**WORK ORDER**
Provide only the number of lines in the listing that contain the string "hole".

**DATA RECORDS**
"""

Within optB86b-vdW, TiZr2NbSi4 [Pmmm, #47] is found to have a calculated band gap of 0.00 eV. HfSSe [Cm, #8] (cell parameters taken from TiSSe) was studied in PBE, where its calculated band gap equals 0.00 eV. In5GaAs6 [Pm, #6] was studied in revPBE, where its calculated band gap equals 0.00 eV. Li4Na2HgPb [P4/mmm] was studied in BLYP, where its calculated band gap equals 0.00 eV. Within HSE06@PBE, GeSi5 [C2/m, #12] is found to have a calculated band gap of 0.89 eV. In2Ga3AlSb6 [P3m1, #156] ((0001) in-plane biaxial strain of -0.5%) was studied in rSCAN (remark: doubtful: the gap is so narrow that the bands may be crossed or inverted), where its calculated band gap equals 0.08 eV. Mo2S3Se [P-3m1, #164] (P-3m1 configuration, 5% heteroatomic pairs) was studied in PBE+D3(BJ), where its calculated band gap equals 0.55 eV. When Mo2S3Se (alloy, P63/mmc) is measured, the optical gap is 1.79 eV (1 layer, photoluminescence). PbH4 [Cmcm, #63] was studied in LDA, where its calculated band gap equals 0.00 eV. Ge2Si3C3Sn2 [P3m1, #156] ((0001) in-plane biaxial strain of +0.5%) was studied in LDA, where its calculated band gap equals 0.00 eV. InGaN2 [P3m1, #156] (P = 6 GPa) was studied in GW (G0W0@LDA), where its calculated band gap equals 1.04 eV. Experimentally, In0.5Ga0.5N (alloy, wurtzite, P63mc) has a band gap of 1.75 eV (film, 295 K, optical absorption). Hg5Se4Te [I-4m2, #119] ([001] axis strained uniaxially by -2%) was studied in LDA, where its calculated band gap equals 0.00 eV. InGa3TeSe3 [P3m1, #156] ((0001) in-plane biaxial strain of -0.8%) was studied in PBE0@PBE, where its calculated band gap equals 1.84 eV.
Calculated properties

PBEsol run on Nb2Ta3C5 [C2/m], -2.4% biaxial strain in the (010) plane finished: longest Ta bond length in the first coordination shell = 2.213 angstrom, out-of-plane strain ε_⊥ for the (010) orientation = 1.620 %
PBE run on Zr3La4O12 [R-3], -0.8% biaxial strain in the (10-10) plane finished: calculated E_g = 3.95 eV
PBEsol run on ZrPbO3 [Amm2], +3% biaxial strain in the (100) plane, other dimensions held (remark: without LO-TO splitting) finished: top zone-centre optical mode = 508 1/cm
PBEsol run on HfGeSiO6 [P2] (remark: doubtful) finished: direction-averaged hole mass m_h (harmonic mean) = 2.471 m_0
PBE run on Al2Ni [Immm] finished: longest Ni bond length in the first coordination shell = 2.730 angstrom
WC run on Ru2NiCu [R3m], on the lattice of Co2NiCu finished: calculated E_g = 0.00 eV
PBE run on vacancy-ordered double perovskite PbCs2Cl6 (remark: doubtful) finished: direction-averaged hole mass m_h (harmonic mean) = 2.103 m_0
MACE-MPA-0 (machine-learned potential) run on WNbTaC3 [Imm2] finished: average volume per atom = 11.1 Å³/atom
PBEsol run on TiHfN2 [P-6m2] finished: mean density of states in a window of roughly ±0.2 eV centred on E_F = 0.273 states/eV per atom, Fermi-surface average of v_F = 4.204 10⁵ m/s
HSE06 run on InN [F-43m] finished: calculated E_g = 0.36 eV [measured: band gap = 0.61 eV (zincblende, direct)]
PBEsol run on W2GaCuO8 [P2], -2.4% uniaxial strain along [001] finished: calculated direct band gap = 0.681 eV
RPBE run on TaAlBa2O6 [Fm-3m], started as C2/m finished: energy relative to the Fm-3m phase = 0.01 meV/atom, Poisson's ratio from the Hill-averaged bulk and shear moduli = 0.240, v_L (polycrystal) = 6.140 km s⁻¹, shear sound speed (polycrystalline) = 3.592 km s⁻¹, Θ_D (elastic) = 501.0 K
DFT results

formula, system, method, remark, "distance from the Ru atom to its nearest neighbour, As (charge +2) [Å]", "distance from the Ru atom to its nearest neighbour, As (charge 0) [Å]", "distance from the Ru atom to its nearest neighbour, As (charge -2) [Å]"
α-As₂Te₃, Ruᵢ center, hybrid DFT (HSE06), this charge state isn't settled, 2.38, 2.43, 2.43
Calculated properties

Zr$_2$Nb$_3$Ru in P6$_3$/mmc by DFT (r2SCAN) -> CIE L* 82, CIELAB a* (+ red, − green) 3, CIE 1976 b* coordinate 6, metric chroma C*$_{ab}$ 7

t-Hf0.5Zr0.5O2:Er (P42/nmc) with 18.8% Er on the cation sublattice and 4.69% charge-compensating V_O on the O sublattice, zero pressure, one Hf13Zr13Er6O61 SQS | r2SCAN+rVV10 (remark: the tetragonal cell is distorted, and is tetragonal only on average; nearer to cubic than to tetragonal) | effective coordination number (ECN) of Er 7.3 | average bond length of Er 2.314 Å | effective coordination number (ECN) of Hf 6.8 | average bond length of Hf 2.137 Å | effective coordination number (ECN) of Zr 6.8 | average bond length of Zr 2.156 Å
polar orthorhombic (Pca21) HfO2 with Er on 6.25% of the cation sites and compensating vacancies on 1.56% of the O sites, stress-free, one quasi-random Hf30Er2O63 cell | r2SCAN+rVV10 | effective coordination number (ECN) of Er 6.4 | average bond length of Er 2.245 Å | effective coordination number (ECN) of Hf 6.7 | average bond length of Hf 2.129 Å | effective coordination number (ECN) of O 3.4 | average bond length of O 2.133 Å
tetragonal (P42/nmc) HfO2 with Er on 6.25% of the cation sites and compensating vacancies on 1.56% of the O sites, clamped to the polar phase's (111) plane at -2% biaxial strain, in its own lowest orientation, one quasi-random Hf30Er2O63 cell | r2SCAN+rVV10 (remark: the tetragonal cell is distorted, and is tetragonal only on average) | effective coordination number (ECN) of Er 7.6 | average bond length of Er 2.304 Å | effective coordination number (ECN) of Hf 6.5 | average bond length of Hf 2.125 Å | effective coordination number (ECN) of O 3.3 | average bond length of O 2.135 Å
monoclinic (P21/c) Hf0.5Zr0.5O2 with Er on 6.25% of the cation sites and compensating vacancies on 1.56% of the O sites, clamped to the polar phase's (001) plane at -2% biaxial strain, in its own lowest orientation, one quasi-random Hf15Zr15Er2O63 cell | r2SCAN+rVV10 | effective coordination number (ECN) of Er 6.7 | average bond length of Er 2.237 Å | effective coordination number (ECN) of Hf 6.5 | average bond length of Hf 2.104 Å | effective coordination number (ECN) of Zr 6.5 | average bond length of Zr 2.118 Å
erbium-doped ZrO2, monoclinic P21/c polymorph, 6.25% cation-site substitution, 1.56% of O sites vacant as compensation, zero pressure, one Zr30Er2O63 SQS | r2SCAN+rVV10 | effective coordination number (ECN) of Er 6.8 | average bond length of Er 2.263 Å | effective coordination number (ECN) of Zr 6.6 | average bond length of Zr 2.138 Å | effective coordination number (ECN) of O 3.4 | average bond length of O 2.144 Å
erbium-doped ZrO2, monoclinic P21/c polymorph, 6.25% cation-site substitution, 1.56% of O sites vacant as compensation, epitaxial constraint: polar phase (111), biaxial strain +2%, orientation of lowest energy for this phase, 1 SQS, Zr30Er2O63 | r2SCAN+rVV10 | effective coordination number (ECN) of Er 6.8 | average bond length of Er 2.260 Å | effective coordination number (ECN) of Zr 6.6 | average bond length of Zr 2.136 Å | effective coordination number (ECN) of O 3.4 | average bond length of O 2.138 Å
perovskite-structured LaErO3, orthorhombic Pnma, zero stress | r2SCAN+rVV10 (remark: not checked against measurements) | ECN of Er 6 | maximum displacement d_max of Er from its ideal site 0.00 Å | maximum displacement d_max of O from its ideal site 0.79 Å
polar orthorhombic (Pca21) Hf0.5Zr0.5O2 with Er on 6.25% of the cation sites and compensating vacancies on 1.56% of the O sites, zero pressure, one Hf15Zr15Er2O63 SQS | r2SCAN+rVV10 | effective coordination number (ECN) of Er 6.4 | average bond length of Er 2.248 Å | effective coordination number (ECN) of Hf 6.7 | average bond length of Hf 2.131 Å | effective coordination number (ECN) of Zr 6.6 | average bond length of Zr 2.142 Å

"""

**EXERCISE SOLUTION**
2